English 250

Research Seminar: Wordsworth and Coleridge in Collaboration


Section Semester Instructor Time Location Course Areas
1 Spring 2017 Goodman, Kevis
M 3-6 102 Barrows

Book List

Coleridge, S. T.: The Major Works, Including Biographia Literaria (Oxford); Wordsworth, W.: The Prelude, 1799, 1805, 1850 (Norton Critical Edition); Wordsworth, W., and S. T. Coleridge: Lyrical Ballads, 1798 and 1800 (Routledge);

Recommended: Wordsworth, W. (ed. Richard Matlack): Poems in Two Volumes (Broadview)

Other Readings and Media

A course reader

Description

This class will study the major poetry and prose that emerged from the remarkable literary collaboration and conflict between William Wordsworth and Samuel Taylor Coleridge, including their jointly produced Lyrical Ballads (1798 and 1800), Coleridge’s “Conversation” poems, Wordsworth’s The Prelude (1799 and 1805 versions), Poems of 1807, and The Excursion (in part), as well as the entirety of Coleridge’s Biographia Literaria.
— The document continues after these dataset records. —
DFT results

Calculations on orthorhombic Be4SO3 (Amm2) (biaxially strained by +2% in the (001) plane) with PBEsol (remark: without LO-TO splitting) yield a highest-frequency Γ mode without LO–TO splitting of 883 cm^-1. With r2SCAN, we obtain for orthorhombic MgK2Te2 (Ibam) (constrained to the K2CdTe2 lattice) (remark: without LO-TO splitting) a highest-frequency Γ mode without LO–TO splitting of 284 cm^-1. Calculations on monoclinic Ga2CaO4 (P2_1/m) with PBEsol (remark: without LO-TO splitting) yield a highest-frequency Γ mode without LO–TO splitting of 648 cm^-1. With PBEsol, we obtain for orthorhombic AgPSe (Pnma) (remark: without LO-TO splitting) a highest-frequency Γ mode without LO–TO splitting of 424 cm^-1. Calculations on tetragonal Nb2MoHfGe2 (I4mm) with r2SCAN (remark: without LO-TO splitting) yield a highest-frequency Γ mode without LO–TO splitting of 308 cm^-1. Calculations on orthorhombic Mo4W3Ta (Pmmm) (biaxially strained by +1.5% in the (100) plane) with PET-OMat-S (machine-learned potential) (remark: without LO-TO splitting) yield a highest-frequency Γ mode without LO–TO splitting of 242 cm^-1. With HSE06, we obtain for rhombohedral NaICl2 (R-3m) (remark: without LO-TO splitting) a highest-frequency Γ mode without LO–TO splitting of 263 cm^-1. Calculations on monoclinic Ge6S2Se3Te (C2/m) with PET-OMat-S (machine-learned potential) (remark: without LO-TO splitting) yield a highest-frequency Γ mode without LO–TO splitting of 231 cm^-1. Calculations on ZrPt2S5Se (P3m1) with rVV10 (remark: without LO-TO splitting) yield a highest-frequency Γ mode without LO–TO splitting of 319 cm^-1. With PBEsol, we obtain for orthorhombic Zr2CB (Pmma) (remark: without LO-TO splitting) a highest-frequency Γ mode without LO–TO splitting of 596 cm^-1. With r2SCAN, we obtain for monoclinic BiAcRb2S4 (P2/m) (remark: without LO-TO splitting) a highest-frequency Γ mode without LO–TO splitting of 256 cm^-1. With r2SCAN, we obtain for cubic GaCoRuTi (F-43m) (P = 8 GPa) (remark: without LO-TO splitting) a highest-frequency Γ mode without LO–TO splitting of 282 cm^-1. Calculations on tetragonal V3MnP2 (I4mm) with PET-OMat-S (machine-learned potential) (remark: without LO-TO splitting) yield a highest-frequency Γ mode without LO–TO splitting of 420 cm^-1. Calculations on tetragonal GaZrSe (P4/nmm) with r2SCAN (remark: without LO-TO splitting) yield a highest-frequency Γ mode without LO–TO splitting of 225 cm^-1. Calculations on cubic LiCsSeO4 (F-43m) with AM05 (remark: without LO-TO splitting) yield a highest-frequency Γ mode without LO–TO splitting of 879 cm^-1. With PET-MAD-S 1.6 (machine-learned potential), we obtain for high-pressure clinoenstatite (MgSiO3) (C2/c) (at 4 GPa) (remark: without LO-TO splitting) a highest-frequency Γ mode without LO–TO splitting of 1065 cm^-1. As measured, MgSiO3 (R-3) at ambient pressure has a highest zone-centre phonon of 802 cm⁻¹ (powder, 293 K, Raman spectroscopy).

Computed values

Within PBEsol, CoPtCu6 (P-6m2) is found to have a C13 of 119.2 GPa, a C33 of 312.8 GPa, a C44 of 48.73 GPa, a maximum spin magnetic moment on a single atom of 1.485 μB, a Poisson's ratio (Voigt–Reuss–Hill average) of 0.364 and an aggregate compressional wave velocity VP of 4.832 km/s. Within r2SCAN, TiS2 (R-3m) (at 4 GPa) is found to have a calculated bandgap energy of 0.00 eV. As measured, TiS2 (1T, P-3m1) at ambient pressure has a band gap of 0.17 eV.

At the PBE+D3(BJ) level, the In6P3SbAs2 (10-10) surface in #157 (slab thickness = 19.2 Å) shows an electron affinity χ of 4.0 eV.

According to PBE+rVV10L, a two-dimensional (2D) nanosheet of WSeTe in #160 (N = 3 layers) (remark: doubtful) has an electron affinity χ of 3.2 eV.

At the AM05 level, the Cd2ZnTe3 (11-20) surface in #156 (slab thickness = 6.8 Å) shows an electron affinity χ of 3.6 eV.

At the GGA-PBEsol level, the In2Ga2P3Bi (010) surface in #8 (slab thickness = 4.1 Å) shows an electron affinity χ of 3.6 eV.

At the SCAN level, the ordered Si0.5Ge0.5 (0001) surface in #187 (19.4 Å thick hydrogen-passivated film) shows an electron affinity χ of 3.7 eV.

According to GGA-PBE, a (11-20) film of ZnSiPAs (about 8 Å thick (on the ordered crystal's own axes)) has an electron affinity χ of 4.8 eV.

At the LAK level, the Ge3SSeTe (010) surface in #8 (slab thickness = 4.0 Å) shows an electron affinity χ of 3.9 eV.

At the r²SCAN level, a two-dimensional (2D) nanosheet of BiSbSe3 in #160 (N = 3 layers) (remark: doubtful) shows an electron affinity χ of 4.9 eV.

DFT results

[HSE06 hybrid DFT] In3KS5 (C2/m, no. 12): computed Eg (direct) = 2.52 eV, bandgap calculated with spin–orbit coupling (SOC) = 2.43 eV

{"formula": "Co2NiAg", "sg": "P3m1", "xc": "DFT-PBEsol", "formation energy [eV/atom]": 0.27}
{"formula": "aluminum orthotantalate(100) slab", "sg": "C2/m", "case": "d_slab = 11.6 Å", "xc": "DFT-PBEsol", "ionization energy [eV]": 7.71}
{"formula": "NiCu", "case": "(101) film, about 8 Å thick ({111} on the underlying cubic axes)", "xc": "DFT-PBE", "remark": "doubtful", "DOS near E_F (about ±0.2 eV) [states/eV per atom]": 1.217}
{"formula": "HfTaSe4", "sg": "P2/m", "case": "sheet, 2 layers", "xc": "DFT-PBEsol", "work function φ [eV]": 4.92}
{"formula": "wolfram(111) slab", "sg": "Im-3m", "case": "d_slab = 3.6 Å", "xc": "PET-MAD-S 1.6 (machine-learned potential)", "γ_surf [J/m^2]": 3.81, "observed": "W (Im-3m): mean surface energy = 3 J/m²"}
{"formula": "B20 rhodium monogermanide(001) slab", "sg": "P213", "case": "d_slab = 7.3 Å", "xc": "DFT-PBEsol", "theoretical E_g [eV]": 0.00, "observed": "bulk RhGe (P213): band gap = 0 eV (a metal, no gap)"}
{"formula": "Cd5MgS3Te3", "sg": "Pm", "xc": "DFT-PBE", "formation energy [eV/atom]": -0.63}
{"formula": "Ga3As2Sb(100) slab", "sg": "I-4m2", "case": "d_slab = 6.3 Å", "xc": "MS2", "remark": "doubtful: the step to a band edge, which was taken from another method's bands, may not hold here", "electron affinity χ [eV]": 4.70}
{"formula": "cadmium dichloride", "sg": "R-3m", "case": "free-standing 2D crystal, 5 layers thick", "xc": "PBEsol+D3", "ionization energy [eV]": 8.04}
{"formula": "NbRuBa2O6", "sg": "P4/mmm", "xc": "DFT-PBEsol", "lattice parameter a [Å]": 4.043, "c [Å]": 7.992, "density [g/cm³]": 7.177, "mean distance to the closest neighbouring atom [Å]": 2.148, "mean Nb–neighbor distance (6 nearest neighbors) [Å]": 2.000}
{"formula": "AlGaP2", "sg": "P3m1", "xc": "PET-OMat-S (machine-learned potential)", "atomic volume [A^3/atom]": 20.9}
{"formula": "Zn2MgS3", "sg": "Cm", "case": "neutral V_{Zn} defect (site 2 of 4), 36 atoms/cell", "xc": "DFT-PBE", "remark": "doubtful: the moment doesn't fit the electron count, so bands are partly filled on this k-mesh", "total spin moment m_s of the cell [Bohr magnetons]": 1.806, "max. atomic spin moment m_s [Bohr magnetons]": 0.258}
{"formula": "CdSn3O4", "case": "Ag substituting for Sn (site 2 of 2) in a sheet, 8.33% Ag", "xc": "DFT-PBE", "remark": "doubtful", "work function φ [eV]": 4.98}
{"formula": "FeMnNi2(110) slab", "sg": "P4/mmm", "case": "d_slab = 5.6 Å", "xc": "DFT (LDA)", "net magnetization [μ_B/atom]": 1.97}
{"formula": "CaCN2", "sg": "R-3m", "case": "(11-20) surface, 3.7 Å film", "xc": "HSE06@PBE", "ionization energy [eV]": 6.23}
{"formula": "BiInO3", "sg": "R32", "case": "neutral In-on-Bi antisite, 30-atom cell, from the pure elements", "xc": "PET-OMat-S (machine-learned potential)", "E_f [eV]": -0.99}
Calculations on the O self-interstitial in monoclinic hafnium dioxide (net spin moment: 0 μB for charge +2, 1 μB for charge +1) with DD-r²SCAN (remark: a lower electronic state was found; the host also self-traps holes; such barriers missed their lab check, and real ones can be far lower) yield a height of the crossing point above the initial-state minimum in the configuration coordinate diagram, hole capture at q = +1 of 0.12 eV.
Heusler AlCo2Ti, Mo_Co defect, 1 out of 16 by DFT (PBEsol) => density of states N(E) averaged over approximately E_F ± 0.4 eV 0.574 states/eV per atom, spin polarization around the Fermi energy 21.32 %, total spin magnetic moment of the cell 4.596 Bohr magnetons, maximum spin magnetic moment on a single atom 0.540 Bohr magnetons
CdAg2SiSe2Te2 (space group Fmm2, orthorhombic), (110) surface plane, 9.1 Å thick film by DFT (PBEsol) => surface energy 0.38 J m⁻²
Calculated properties

crystal  symmetry  case  functional  calculated band gap [eV]
orthorhombic RaAg2SiS4  I222, no. 23  same cell size and shape as RaAg2SiSe4  DFT (PBEsol)  0.92
monoclinic C14H4S12  P2_1, no. 4  [100] axis strained uniaxially by -0.8%  GW (G0W0 from r2SCAN)  2.98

We will devote some of our time to questions raised by the complexity of collaborative authorship itself: matters of property and possession, conversation and miscommunication, influence, ventriloquism, and plagiarism. At the same time, we will use this pair to consider and contextualize what it meant to say – as Wordsworth did in 1800 – that “Poetry is the history or science of feelings.” How are we to understand this “science of feelings” both in relation to the eighteenth-century “science of man” (largely Scottish) and the “science of sensate cognition,” which, in Germany, had recently been named “aesthetic”? The other aspect of Wordsworth’s phrase, the “history” of feelings, will command our attention as well, in a number of overlapping manifestations: the feelings’ own history (both personal and public); the historical events that put exceptional pressure on the emotions and their display during the decades of the French Revolution, counter-revolutionary response in Britain, and Napoleonic wars; and, above all, both writers’ ways of registering and recording the historical present of modernity as it unfolded in the body and in literary form. While the primary texts will remain primary, this class will also give you a chance to sample the waves of extraordinary criticism generated about these two figures, work that has not merely persisted but has flourished and renewed itself through a succession of currents: phenomenology, deconstruction, new historicism, materialisms old and new, affect theory, science studies, and a good bit more. For quite unlike-minded readers, Wordsworth and Coleridge have proved good to think with for some time.

This course satisfies the Group 4 (Nineteenth Century) requirement.